Forum Moderators: DixonJones
1>users type in a wrong URL(this is not the issue of website)
2>a referrer provide wrong URL(the file is not exist at all)
3>a referrer provide our of data URL(the file used to be there, but renamed or moved)
4>URL is right, the file is missed
...
Actually only the fourth case is really the problem due to the website, or case 3 also can be a problem of the website.
Now my problem is how can I identify those different cases from the log file. Or if there is this kind of tools available?
Thanks!
to checkout your site (no external links to non-existant files) for missing files, you need a link-checker. i don't know which kind of operation system you use, but many tools are available. these kind of tools scan your website for missing files/links and report to you which page links to which non-existing file. such a tool can be very usefull.
in your list, that would be point 4 and 3. and that's all you can do in short.
another way is to analyze your logfiles and check the referring pages for this wrong link. you can then write the webmaster/webmistress of that page an email and notify them about the wrong link.
some files are requested from time to time you can place on your webserver, too. for example a favicon.ico or the robots.txt file. these files are requested automatically and will produce a 404 error-log-entry if they do not exist. just place these files into the website root.

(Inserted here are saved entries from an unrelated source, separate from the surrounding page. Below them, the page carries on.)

{"compound": "Mn2BiTaO6", "space_group": "R3, rhombohedral", "method": "ML-r2SCAN+U shifted to the HSE06 gap", "birefringence at long wavelengths": 0.04}
{"compound": "Sr3BiAlO6", "space_group": "P2_1/c, monoclinic", "method": "ML-r2SCAN shifted to the HSE06 gap", "birefringence at long wavelengths": 0.07}
{"compound": "Ca3Ni3Sb2O11", "space_group": "P-1", "method": "ML-r2SCAN+U shifted to the HSE06 gap", "birefringence at long wavelengths": 0.03}
{"compound": "AgYMo2O8", "space_group": "P-3m1", "method": "ML-r2SCAN shifted to the HSE06 gap", "birefringence at long wavelengths": 0.05}
{"compound": "SrPb(BaF4)2", "space_group": "P-3m1, trigonal", "method": "ML-r2SCAN+U shifted to the HSE06 gap", "birefringence at long wavelengths": 0.006}
{"compound": "BiNbO4", "space_group": "Cmcm", "method": "ML-r2SCAN shifted to the HSE06 gap", "birefringence at long wavelengths": 0.09}
{"compound": "K2Na2IrO4", "space_group": "C2/m, monoclinic", "method": "ML-r2SCAN shifted to the HSE06 gap", "birefringence at long wavelengths": 0.3}
{"compound": "RbEuBr3", "space_group": "R3c, rhombohedral", "method": "ML-r2SCAN+rVV10 shifted to the HSE06 gap", "birefringence at long wavelengths": 0.008}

in your next analysis of your logs you'll see a reduce of 404 error entries then and you can continue to refine the hunt ;)
Furtunetely, I have already picked out the errors caused by favicon, and robot.txt.
The problem is I'm not using a live log file, and I'm not supposed to contact with webmaster. All I have is the log file of years ago, and need to do the analysis automatically.
Currently I just count all the 404 errors(exclude favicon.ico and robot.txt) without discrimination.
Hope to find some way to improve the work.